• Goal of the exercise:
Within the material below, count how many lines contain "r²SCAN". Answer with only that number.

• Data:
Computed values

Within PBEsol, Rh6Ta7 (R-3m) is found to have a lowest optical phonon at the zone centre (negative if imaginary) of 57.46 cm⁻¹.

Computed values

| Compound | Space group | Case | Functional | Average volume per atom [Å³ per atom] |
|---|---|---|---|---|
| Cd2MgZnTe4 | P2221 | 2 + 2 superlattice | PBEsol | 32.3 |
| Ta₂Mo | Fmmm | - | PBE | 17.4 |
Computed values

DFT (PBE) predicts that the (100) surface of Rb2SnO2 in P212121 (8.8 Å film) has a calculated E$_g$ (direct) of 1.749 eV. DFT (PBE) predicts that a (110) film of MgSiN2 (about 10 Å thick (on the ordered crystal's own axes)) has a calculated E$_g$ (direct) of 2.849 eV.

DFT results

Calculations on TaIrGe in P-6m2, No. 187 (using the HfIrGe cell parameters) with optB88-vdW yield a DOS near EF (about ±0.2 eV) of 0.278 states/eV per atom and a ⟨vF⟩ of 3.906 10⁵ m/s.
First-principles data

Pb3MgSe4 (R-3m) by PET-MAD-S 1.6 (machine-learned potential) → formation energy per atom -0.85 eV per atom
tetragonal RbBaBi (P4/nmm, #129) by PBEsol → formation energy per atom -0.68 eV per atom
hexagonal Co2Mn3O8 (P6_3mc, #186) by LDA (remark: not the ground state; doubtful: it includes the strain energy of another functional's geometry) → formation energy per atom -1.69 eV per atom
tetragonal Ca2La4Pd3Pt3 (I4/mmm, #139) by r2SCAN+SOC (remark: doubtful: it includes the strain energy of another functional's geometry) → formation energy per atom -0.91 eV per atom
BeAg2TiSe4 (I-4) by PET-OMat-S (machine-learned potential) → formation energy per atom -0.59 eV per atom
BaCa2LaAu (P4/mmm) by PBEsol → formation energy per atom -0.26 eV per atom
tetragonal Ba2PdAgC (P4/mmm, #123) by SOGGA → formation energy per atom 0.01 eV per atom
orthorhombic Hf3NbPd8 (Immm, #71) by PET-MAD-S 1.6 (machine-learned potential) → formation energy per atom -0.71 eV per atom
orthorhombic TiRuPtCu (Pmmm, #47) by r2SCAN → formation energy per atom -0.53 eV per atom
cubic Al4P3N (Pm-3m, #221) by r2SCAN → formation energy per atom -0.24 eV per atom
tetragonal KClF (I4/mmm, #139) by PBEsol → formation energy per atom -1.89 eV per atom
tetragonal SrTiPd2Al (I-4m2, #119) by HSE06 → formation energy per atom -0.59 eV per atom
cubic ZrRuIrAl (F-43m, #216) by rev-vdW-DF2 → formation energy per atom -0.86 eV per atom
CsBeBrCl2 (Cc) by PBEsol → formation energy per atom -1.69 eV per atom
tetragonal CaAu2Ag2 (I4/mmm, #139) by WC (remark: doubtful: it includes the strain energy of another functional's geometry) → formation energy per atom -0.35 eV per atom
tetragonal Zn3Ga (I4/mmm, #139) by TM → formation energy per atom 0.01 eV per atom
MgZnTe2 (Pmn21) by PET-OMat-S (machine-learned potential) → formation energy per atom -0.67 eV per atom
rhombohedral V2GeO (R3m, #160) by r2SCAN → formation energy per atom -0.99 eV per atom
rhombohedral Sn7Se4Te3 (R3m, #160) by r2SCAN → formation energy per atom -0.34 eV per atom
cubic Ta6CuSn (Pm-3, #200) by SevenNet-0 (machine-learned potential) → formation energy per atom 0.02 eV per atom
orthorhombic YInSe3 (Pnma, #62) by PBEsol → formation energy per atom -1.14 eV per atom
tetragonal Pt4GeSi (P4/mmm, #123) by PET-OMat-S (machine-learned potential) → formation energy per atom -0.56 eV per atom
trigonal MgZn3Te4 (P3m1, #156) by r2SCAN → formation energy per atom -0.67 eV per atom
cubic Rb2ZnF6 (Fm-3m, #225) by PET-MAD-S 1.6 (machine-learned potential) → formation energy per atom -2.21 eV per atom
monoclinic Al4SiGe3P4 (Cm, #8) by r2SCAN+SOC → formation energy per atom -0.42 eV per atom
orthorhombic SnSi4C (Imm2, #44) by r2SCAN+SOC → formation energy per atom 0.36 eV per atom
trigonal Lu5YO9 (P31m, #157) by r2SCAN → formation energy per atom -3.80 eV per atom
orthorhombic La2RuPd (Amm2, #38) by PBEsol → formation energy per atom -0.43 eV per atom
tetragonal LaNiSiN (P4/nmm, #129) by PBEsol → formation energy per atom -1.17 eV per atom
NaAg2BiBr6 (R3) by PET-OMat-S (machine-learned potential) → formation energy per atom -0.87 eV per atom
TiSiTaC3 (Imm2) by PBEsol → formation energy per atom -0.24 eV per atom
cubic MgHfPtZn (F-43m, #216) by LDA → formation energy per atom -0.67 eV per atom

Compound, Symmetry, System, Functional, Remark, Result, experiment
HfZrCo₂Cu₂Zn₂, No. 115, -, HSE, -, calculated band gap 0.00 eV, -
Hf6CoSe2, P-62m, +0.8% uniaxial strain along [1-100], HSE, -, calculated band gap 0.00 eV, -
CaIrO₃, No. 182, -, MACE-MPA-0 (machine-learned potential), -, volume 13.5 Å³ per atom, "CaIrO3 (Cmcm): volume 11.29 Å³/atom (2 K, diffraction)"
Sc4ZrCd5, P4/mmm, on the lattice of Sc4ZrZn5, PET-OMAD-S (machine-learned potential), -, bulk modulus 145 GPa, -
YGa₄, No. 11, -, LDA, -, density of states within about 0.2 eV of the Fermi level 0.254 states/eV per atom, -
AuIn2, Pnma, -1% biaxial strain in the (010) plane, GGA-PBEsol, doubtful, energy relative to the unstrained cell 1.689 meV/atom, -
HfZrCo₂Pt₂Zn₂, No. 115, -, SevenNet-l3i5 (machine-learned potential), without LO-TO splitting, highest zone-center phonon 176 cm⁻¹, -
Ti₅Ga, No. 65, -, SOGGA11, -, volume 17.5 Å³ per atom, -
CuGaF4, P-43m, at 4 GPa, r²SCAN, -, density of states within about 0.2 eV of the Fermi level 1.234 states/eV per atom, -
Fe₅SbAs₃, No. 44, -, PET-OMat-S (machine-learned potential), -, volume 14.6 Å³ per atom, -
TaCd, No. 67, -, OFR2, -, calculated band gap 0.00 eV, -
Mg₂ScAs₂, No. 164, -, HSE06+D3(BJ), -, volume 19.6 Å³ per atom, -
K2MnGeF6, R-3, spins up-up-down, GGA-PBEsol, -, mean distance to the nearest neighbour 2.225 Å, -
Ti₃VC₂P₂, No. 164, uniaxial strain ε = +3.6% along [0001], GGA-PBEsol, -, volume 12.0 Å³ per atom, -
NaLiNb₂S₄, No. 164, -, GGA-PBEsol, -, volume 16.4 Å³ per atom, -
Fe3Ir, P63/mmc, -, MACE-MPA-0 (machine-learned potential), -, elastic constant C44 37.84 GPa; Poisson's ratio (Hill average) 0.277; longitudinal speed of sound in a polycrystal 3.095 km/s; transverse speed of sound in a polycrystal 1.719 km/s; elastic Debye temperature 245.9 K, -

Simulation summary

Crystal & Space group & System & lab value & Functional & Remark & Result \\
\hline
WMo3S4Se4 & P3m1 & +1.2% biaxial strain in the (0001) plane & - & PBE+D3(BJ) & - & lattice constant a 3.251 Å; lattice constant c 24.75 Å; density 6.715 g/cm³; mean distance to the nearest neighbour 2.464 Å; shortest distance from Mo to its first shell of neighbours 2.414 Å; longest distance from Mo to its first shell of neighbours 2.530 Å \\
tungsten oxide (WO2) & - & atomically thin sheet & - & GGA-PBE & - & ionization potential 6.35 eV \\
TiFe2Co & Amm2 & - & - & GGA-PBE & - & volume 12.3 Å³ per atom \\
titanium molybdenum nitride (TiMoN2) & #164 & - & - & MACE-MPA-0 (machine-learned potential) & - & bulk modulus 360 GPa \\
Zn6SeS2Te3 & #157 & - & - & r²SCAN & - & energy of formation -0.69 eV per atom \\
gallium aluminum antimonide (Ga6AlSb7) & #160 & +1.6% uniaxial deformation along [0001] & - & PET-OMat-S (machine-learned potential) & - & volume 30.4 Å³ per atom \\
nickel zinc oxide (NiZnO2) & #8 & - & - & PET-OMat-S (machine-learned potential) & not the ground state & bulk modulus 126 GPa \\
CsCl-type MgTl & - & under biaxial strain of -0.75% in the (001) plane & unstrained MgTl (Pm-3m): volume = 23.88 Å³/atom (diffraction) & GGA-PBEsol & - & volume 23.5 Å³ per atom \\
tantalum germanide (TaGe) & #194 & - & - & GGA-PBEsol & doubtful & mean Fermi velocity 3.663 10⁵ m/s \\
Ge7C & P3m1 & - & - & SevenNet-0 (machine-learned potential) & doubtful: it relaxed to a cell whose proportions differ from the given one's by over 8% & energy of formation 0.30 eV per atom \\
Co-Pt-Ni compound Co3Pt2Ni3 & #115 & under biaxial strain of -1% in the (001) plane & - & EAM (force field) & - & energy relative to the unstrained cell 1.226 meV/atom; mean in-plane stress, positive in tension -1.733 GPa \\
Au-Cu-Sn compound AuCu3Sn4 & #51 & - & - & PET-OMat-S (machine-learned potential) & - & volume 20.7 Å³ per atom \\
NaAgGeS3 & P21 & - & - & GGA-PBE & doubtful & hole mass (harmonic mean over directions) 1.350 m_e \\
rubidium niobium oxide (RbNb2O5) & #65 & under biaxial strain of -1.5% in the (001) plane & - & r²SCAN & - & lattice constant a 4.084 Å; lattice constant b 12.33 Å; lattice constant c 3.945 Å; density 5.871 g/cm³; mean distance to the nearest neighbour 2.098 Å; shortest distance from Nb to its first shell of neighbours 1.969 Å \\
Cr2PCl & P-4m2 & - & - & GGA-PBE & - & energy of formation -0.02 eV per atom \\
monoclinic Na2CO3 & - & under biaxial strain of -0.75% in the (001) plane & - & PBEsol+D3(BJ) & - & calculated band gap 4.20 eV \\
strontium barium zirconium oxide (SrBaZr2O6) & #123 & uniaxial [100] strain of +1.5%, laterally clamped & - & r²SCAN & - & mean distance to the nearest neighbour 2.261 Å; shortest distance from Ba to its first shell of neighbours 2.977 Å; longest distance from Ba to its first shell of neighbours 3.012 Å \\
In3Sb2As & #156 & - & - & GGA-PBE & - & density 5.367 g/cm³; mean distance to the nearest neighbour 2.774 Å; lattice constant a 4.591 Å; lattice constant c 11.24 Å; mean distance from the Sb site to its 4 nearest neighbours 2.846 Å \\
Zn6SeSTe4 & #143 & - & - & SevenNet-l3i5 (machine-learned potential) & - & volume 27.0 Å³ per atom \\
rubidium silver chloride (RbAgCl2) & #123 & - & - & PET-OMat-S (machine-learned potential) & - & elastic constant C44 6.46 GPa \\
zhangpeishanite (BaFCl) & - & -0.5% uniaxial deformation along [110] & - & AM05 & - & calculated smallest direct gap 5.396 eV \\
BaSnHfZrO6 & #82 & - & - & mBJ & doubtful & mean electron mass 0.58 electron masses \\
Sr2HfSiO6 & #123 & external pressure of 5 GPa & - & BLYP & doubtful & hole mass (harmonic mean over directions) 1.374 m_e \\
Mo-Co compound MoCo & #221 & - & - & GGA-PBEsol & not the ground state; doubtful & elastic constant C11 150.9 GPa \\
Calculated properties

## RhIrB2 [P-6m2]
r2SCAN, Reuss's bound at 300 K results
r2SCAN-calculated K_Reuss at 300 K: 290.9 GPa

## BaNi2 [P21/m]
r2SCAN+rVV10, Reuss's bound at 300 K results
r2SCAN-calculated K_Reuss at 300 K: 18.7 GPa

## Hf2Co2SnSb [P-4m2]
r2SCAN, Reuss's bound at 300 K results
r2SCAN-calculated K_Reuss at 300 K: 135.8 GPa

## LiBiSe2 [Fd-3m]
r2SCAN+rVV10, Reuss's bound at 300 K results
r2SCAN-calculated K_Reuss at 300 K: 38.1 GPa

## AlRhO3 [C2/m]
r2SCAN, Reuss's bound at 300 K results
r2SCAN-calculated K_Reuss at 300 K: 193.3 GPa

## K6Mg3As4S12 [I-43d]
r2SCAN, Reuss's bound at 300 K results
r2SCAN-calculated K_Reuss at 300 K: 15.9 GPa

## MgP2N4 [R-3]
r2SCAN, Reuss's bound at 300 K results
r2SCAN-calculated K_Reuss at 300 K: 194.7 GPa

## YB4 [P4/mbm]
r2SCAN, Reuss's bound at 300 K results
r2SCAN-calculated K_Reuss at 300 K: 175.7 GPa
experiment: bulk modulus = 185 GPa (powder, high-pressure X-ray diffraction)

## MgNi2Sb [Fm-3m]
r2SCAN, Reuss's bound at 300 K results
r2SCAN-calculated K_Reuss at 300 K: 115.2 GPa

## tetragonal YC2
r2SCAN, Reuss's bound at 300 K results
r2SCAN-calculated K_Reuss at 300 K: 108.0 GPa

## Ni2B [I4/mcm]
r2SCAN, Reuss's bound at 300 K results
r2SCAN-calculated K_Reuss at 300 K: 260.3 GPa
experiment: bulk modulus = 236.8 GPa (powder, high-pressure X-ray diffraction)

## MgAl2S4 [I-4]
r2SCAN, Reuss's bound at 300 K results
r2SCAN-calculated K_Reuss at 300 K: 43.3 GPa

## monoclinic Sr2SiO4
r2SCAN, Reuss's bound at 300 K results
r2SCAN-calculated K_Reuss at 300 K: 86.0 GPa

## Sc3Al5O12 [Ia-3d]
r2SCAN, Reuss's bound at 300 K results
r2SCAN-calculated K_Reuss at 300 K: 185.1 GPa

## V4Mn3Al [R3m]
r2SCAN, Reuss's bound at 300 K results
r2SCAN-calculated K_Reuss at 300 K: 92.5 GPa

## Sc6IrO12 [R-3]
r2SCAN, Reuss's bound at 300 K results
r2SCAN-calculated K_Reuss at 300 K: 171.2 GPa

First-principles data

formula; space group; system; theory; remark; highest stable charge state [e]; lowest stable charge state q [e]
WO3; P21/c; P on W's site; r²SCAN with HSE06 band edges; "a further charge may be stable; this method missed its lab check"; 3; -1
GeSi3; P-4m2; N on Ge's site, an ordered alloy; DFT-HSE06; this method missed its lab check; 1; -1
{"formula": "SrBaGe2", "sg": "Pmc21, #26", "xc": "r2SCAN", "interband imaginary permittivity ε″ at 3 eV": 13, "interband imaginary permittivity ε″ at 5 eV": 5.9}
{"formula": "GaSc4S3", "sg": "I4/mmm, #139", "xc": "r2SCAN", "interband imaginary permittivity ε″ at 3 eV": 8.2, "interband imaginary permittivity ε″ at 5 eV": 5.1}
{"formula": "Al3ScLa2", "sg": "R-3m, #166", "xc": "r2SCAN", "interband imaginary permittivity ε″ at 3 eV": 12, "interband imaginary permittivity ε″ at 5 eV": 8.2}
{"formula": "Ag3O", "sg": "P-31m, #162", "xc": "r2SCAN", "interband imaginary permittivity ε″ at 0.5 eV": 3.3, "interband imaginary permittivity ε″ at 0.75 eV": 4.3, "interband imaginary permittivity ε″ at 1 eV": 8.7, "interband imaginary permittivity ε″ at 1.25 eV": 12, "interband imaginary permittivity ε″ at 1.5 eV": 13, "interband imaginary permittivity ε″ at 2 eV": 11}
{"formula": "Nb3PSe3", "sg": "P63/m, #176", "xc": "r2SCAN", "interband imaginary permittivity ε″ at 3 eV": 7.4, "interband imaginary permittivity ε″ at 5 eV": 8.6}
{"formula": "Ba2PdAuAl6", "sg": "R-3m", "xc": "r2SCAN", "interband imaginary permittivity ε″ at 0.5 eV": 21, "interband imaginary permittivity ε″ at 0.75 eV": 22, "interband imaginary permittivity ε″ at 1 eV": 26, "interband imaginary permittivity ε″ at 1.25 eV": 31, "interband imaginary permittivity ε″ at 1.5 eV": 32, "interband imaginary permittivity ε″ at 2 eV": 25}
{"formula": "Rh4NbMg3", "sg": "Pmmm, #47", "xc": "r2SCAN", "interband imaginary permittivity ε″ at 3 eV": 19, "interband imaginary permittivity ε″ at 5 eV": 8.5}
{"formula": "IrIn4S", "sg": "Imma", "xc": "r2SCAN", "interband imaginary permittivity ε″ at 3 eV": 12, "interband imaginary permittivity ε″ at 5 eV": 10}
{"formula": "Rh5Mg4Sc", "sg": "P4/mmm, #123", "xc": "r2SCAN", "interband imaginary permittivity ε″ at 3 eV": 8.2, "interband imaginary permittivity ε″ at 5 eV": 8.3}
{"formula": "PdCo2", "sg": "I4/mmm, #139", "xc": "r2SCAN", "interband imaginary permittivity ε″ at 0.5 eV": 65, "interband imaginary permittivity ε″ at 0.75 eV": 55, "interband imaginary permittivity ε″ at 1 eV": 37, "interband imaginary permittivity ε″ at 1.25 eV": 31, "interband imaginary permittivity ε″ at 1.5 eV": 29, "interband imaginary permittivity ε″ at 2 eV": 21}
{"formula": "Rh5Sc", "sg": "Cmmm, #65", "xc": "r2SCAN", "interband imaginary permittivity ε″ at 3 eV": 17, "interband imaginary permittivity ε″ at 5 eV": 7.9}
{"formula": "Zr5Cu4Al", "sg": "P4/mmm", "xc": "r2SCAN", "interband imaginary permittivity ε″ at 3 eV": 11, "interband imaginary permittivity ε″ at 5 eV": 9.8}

• The answer:
5